Which weight should I use for these units? Should I consider them as part of the sample
(like as they were truncated for some time)?
I would say yes because otherwise there would not
be the representativeness of GB, but I am not very sure.
I would appreciate your input.
Thank you and best,
#11 Updated by Olena Kaminska 8 months ago
Thank you for your question. Could you clarify? Are you creating your own weights or are you using ours? If you are using ours - they are correct and you don't need to worry about zeros etc. In our weights ui weight may be positive while ub or us weights are zero. This is due to how they are calculated and this is correct. More importantly in a pooled analysis using us, ub and ui weights together throughout time will give you correct results.
If this doesn't answer your question could you provide more details on which weights your are using in your analysis?
#12 Updated by Lydia Palumbo 8 months ago
Sorry. I was not clear. I will rephrase the issue.
I am doing a pooled cross-sectional analysis (with the events in t+1)
with all the waves from BHPS and UKHLS, including Scottish, Northern Irish
Sample, IEMB and EMB. I am using longitudinal weights, as you said.
Waves from 1 to 9 I am using b`w’_lrwght.
Waves 10 to 12 b`w’_lrwtsw1;
Waves 13 to 18, b`w’_lrwtuk1.
Wave 1 `w’_indinus_xw,
Waves 2 to 6 `w’_indinub_lw
Waves from 7 on `w’_indinui_lw.
Are they correct?
I noticed that those individuals that were having b`w’_lrwght = 0
between wave 1 and 9 (because they missed one wave) are given
a positive weight from wave 10 (by using b`w’_lrwtsw1) or from wave 13
(by using b`w’_lrwtuk1). They would have a weight of 0 if I used b`w’_lrwght
for all the waves (I do not do that because I want also to have boosts).
So my question is whether I have to include those who had a weight of 0
between wave 1 and 9 and then a positive one from wave 10 or 13 on.
Hope this is clear. Please tell me if I could be more explicit.
Thank you and best regards,
#13 Updated by Lydia Palumbo 8 months ago
I forgot one part. If possible, I would like to do
a robustness check by using cross-sectional (or design) weights
in t and apply my own correction for individual and
partners' non-response, as we spoke on the phone.

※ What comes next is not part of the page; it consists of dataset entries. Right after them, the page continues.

Calculations on InOBr [Pmmn] (+4.5% uniaxial strain along [010], other dimensions held) with PET-OMat-S+D3(BJ) (machine-learned potential) yield a strain-induced change in total energy of 12.46 meV per atom and a uniaxial stress (+ tensile, − compressive) of 3.859 GPa. Calculations on Sr2GaMnO5F [#47] (strained +1.5% in shear between [100] and [001]) with PET-OMat-S (machine-learned potential) (remark: not the ground state) yield a strain-induced change in total energy of 0.830 meV per atom and a shear stress of 1.474 GPa. Calculations on BaSr2Ti3O9 [#123] (under uniaxial strain of -1.5% in the [110] direction) with PBEsol yield a strain-induced change in total energy of 2.651 meV per atom and a uniaxial stress (+ tensile, − compressive) of -4.496 GPa. With PET-OMat-S+D3(BJ) (machine-learned potential), we obtain for Pb2AlTaO6 [#123] (strained +3% in shear between [001] and [110]) a strain-induced change in total energy of 3.784 meV per atom and a shear stress of 3.267 GPa. Calculations on NiAl2 [C2/m] (-2.25% biaxial strain in the (001) plane, other dimensions held) with PET-OMat-S (machine-learned potential) yield a strain-induced change in total energy of 12.35 meV per atom and an average in-plane stress (tensile positive) of -6.953 GPa. Calculations on Hf3CoRu2B3 [#38] ((100) plane strained biaxially by +1%) with MACE-MPA-0 (machine-learned potential) yield a strain-induced change in total energy of 3.021 meV per atom and an average in-plane stress (tensile positive) of 3.782 GPa. With PET-MAD-S 1.6 (machine-learned potential), we obtain for an isolated sheet of Sc2Se2Te (biaxial strain ε_∥ = -0.75%) a strain-induced change in total energy of 0.941 meV per atom and a mean in-plane 2D stress (positive = tensile) of -0.783 N/m. Calculations on GaAlAs2 [P3m1] (+2% biaxial strain in the (0001) plane, other dimensions held) with PBEsol yield a strain-induced change in total energy of 9.582 meV per atom and an average in-plane stress (tensile positive) of 3.238 GPa. With CHGNet 0.3.0 (machine-learned potential), we obtain for gamma-HMnO2 (strained +0.75% in shear between [100] and [010]) a strain-induced change in total energy of 0.059 meV per atom and a shear stress of 0.283 GPa. With Tersoff (force field), we obtain for SiGe [R-3m] (+2% uniaxial strain along [11-20]) a strain-induced change in total energy of 3.832 meV per atom and a uniaxial stress (+ tensile, − compressive) of 2.887 GPa. With PET-OMAD-S (machine-learned potential), we obtain for Pb2SnTiO6 [#99] (under uniaxial strain of -1% in the [100] direction) a strain-induced change in total energy of 0.793 meV per atom and a uniaxial stress (+ tensile, − compressive) of -1.929 GPa. With HSE06, we obtain for rutile TiO2 [P42/mnm] (-1.5% uniaxial strain along [001]) (remark: doubtful: it includes the strain energy of another functional's geometry) a strain-induced change in total energy of 4.043 meV per atom.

Computed values

Task: estimate the PBEsol result for europium hydride chloride (space group P4/nmm).
Answer: length of lattice vector a 3.913 Å, c-axis lattice parameter 6.792 Å, volumetric mass density 6.018 g/cm^3, average nearest-neighbor distance ⟨d_NN⟩ 2.574 Å, d_min(Eu–first shell) 2.389 Å and maximum distance from Eu to its first-shell neighbors 2.389 Å
When it is measured, a = 4.07 Å (powder, Guinier X-ray diffraction).

Task: estimate the r2SCAN result for MoN (space group P63/mmc) (+1.6% uniaxial strain along [1-100]).
Answer: length of lattice vector a 2.878 Å, c-axis lattice parameter 11.35 Å, volumetric mass density 9.064 g/cm^3, average nearest-neighbor distance ⟨d_NN⟩ 2.157 Å, d_min(Mo–first shell) 2.138 Å and maximum distance from Mo to its first-shell neighbors 2.219 Å
Experimentally, unstrained MoN (phase not stated) has a density of 9180 kg/m³.

Q: What does r2SCAN+D3(BJ) give for bismuth selenobromide (space group P3m1)?
A: The length of lattice vector a is 4.130 Å, the c-axis lattice parameter is 6.432 Å, the volumetric mass density is 6.428 g/cm^3 and the average nearest-neighbor distance ⟨d_NN⟩ is 2.915 Å.
Measurements on BiSeBr (Pnma) find a density of 6.94 g/cm³ (298 K, X-ray).

Task: estimate the r2SCAN result for Ga3Al2P4Sb (space group R3m) ((11-20) biaxial strain, ε = -0.75%).
Answer: length of lattice vector a 3.937 Å, c-axis lattice parameter 48.16 Å, volumetric mass density 3.898 g/cm^3, average nearest-neighbor distance ⟨d_NN⟩ 2.373 Å, d_min(Ga–first shell) 2.339 Å and maximum distance from Ga to its first-shell neighbors 2.622 Å

Q: What does HSE06+D3 give for IrNO2F6 (space group Cmmm)?
A: The length of lattice vector a is 7.041 Å, the cell length b is 6.776 Å, the c-axis lattice parameter is 5.710 Å, the volumetric mass density is 4.294 g/cm^3 and the average nearest-neighbor distance ⟨d_NN⟩ is 1.655 Å.

Q: What does HSE06 give for LiLuO2 (space group I41/amd) (+1.5% biaxial strain in the (110) plane)?
A: The length of lattice vector a is 4.372 Å, the c-axis lattice parameter is 10.32 Å, the volumetric mass density is 7.204 g/cm^3, the average nearest-neighbor distance ⟨d_NN⟩ is 2.207 Å, the d_min(Lu–first shell) is 2.207 Å and the maximum distance from Lu to its first-shell neighbors is 2.276 Å.
Experimentally, unstrained LiLuO2 (tetragonal, I41/amd) has a = 4.37, c = 9.9 Å (powder).

Task: estimate the r2SCAN result for PtPdSi2 (space group P21/m).
Answer: length of lattice vector a 5.580 Å, cell length b 3.560 Å, c-axis lattice parameter 6.024 Å, volumetric mass density 9.926 g/cm^3, average nearest-neighbor distance ⟨d_NN⟩ 2.427 Å and interaxial angle β in the conventional cell 90.19 °

Task: estimate the r2SCAN result for Lu3AlO6 (space group R3) (external pressure of 9 GPa).
Answer: length of lattice vector a 5.385 Å, c-axis lattice parameter 13.78 Å, volumetric mass density 9.324 g/cm^3 and average nearest-neighbor distance ⟨d_NN⟩ 1.983 Å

Calculated properties

1. Sr2Mn2OS2F2 in I4/mmm: vdW-DF2 highest spin moment of any atom 4.166 Bohr magnetons
2. GaAl2BSb4 in R3m: GGA-PBEsol (remark: without LO-TO splitting) highest optical phonon frequency at Γ 550 cm⁻¹
3. NbNi4Ga in C2/m, +2% biaxial strain in (010), no Poisson relaxation: r²SCAN lowest zone-center optical phonon frequency (negative if imaginary) 103.3 cm⁻¹
4. Y3Lu3Al2O2 in Fmmm: r²SCAN ΔEf -1.5 eV per atom
5. Ti3Pt4 in I4/mmm, -1.6% uniaxial deformation along [100]: r2SCAN+SOC N(E) within ~0.2 eV of EF 0.721 states/eV per atom
6. CsK2InCl6 in R3: GGA-PBEsol theoretical electronic band gap 3.8 eV
7. Sc2VZnN in P4/mmm: GGA-PBEsol (remark: without LO-TO splitting) highest optical phonon frequency at Γ 677 cm⁻¹
8. epsilon-FeSi in P213, +3% biaxial strain in the (001) plane, other dimensions held: GGA-PBEsol strain-induced change in total energy 30.61 meV atom⁻¹, ⟨σ∥⟩ (tension positive) 14.26 GPa
9. TiZrTaSe6 in P3m1: rVV10 lowest zone-center optical phonon frequency (negative if imaginary) 21.35 cm⁻¹
10. CaYGe2 in Amm2, on the lattice of CaYSi2: HSE theoretical electronic band gap 0.0 eV
11. PoSe2 in C2/m: r2SCAN+D3(BJ) highest Γ-point phonon frequency of the simulation cell 201.0 cm⁻¹
12. CoAgTe4 in P2/m, at a pressure of 0.5 GPa: SevenNet-l3i5 (machine-learned potential) (remark: without LO-TO splitting) highest optical phonon frequency at Γ 230 cm⁻¹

Computed values

hybrid DFT (HSE06) run on HfPt2O6 (10-11) surface (#162), 12.5 Å film finished: valence band maximum below the vacuum level = 7.1 eV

Would it be possible to be advised on how to perform it?
Thank you again.
#15 Updated by Olena Kaminska 8 months ago
And to respond to your earlier question, the weights that you suggested are correct. The reason that some zero weights become non-zero at wave 10 and 13 is also correct and indeed is related to new modelling for boosts. I suggest that you include everyone in the model and rely on weights to exclude people (people are excluded if a weight is zero). If you want to change anything like have people with zero weights in your model you have to create your own tailored weights. Otherwise I always suggest that your choice to include or exclude people should be only substantive (categories of social groups etc.) and never related to their response pattern or samples - as long as you use weights your results are representative.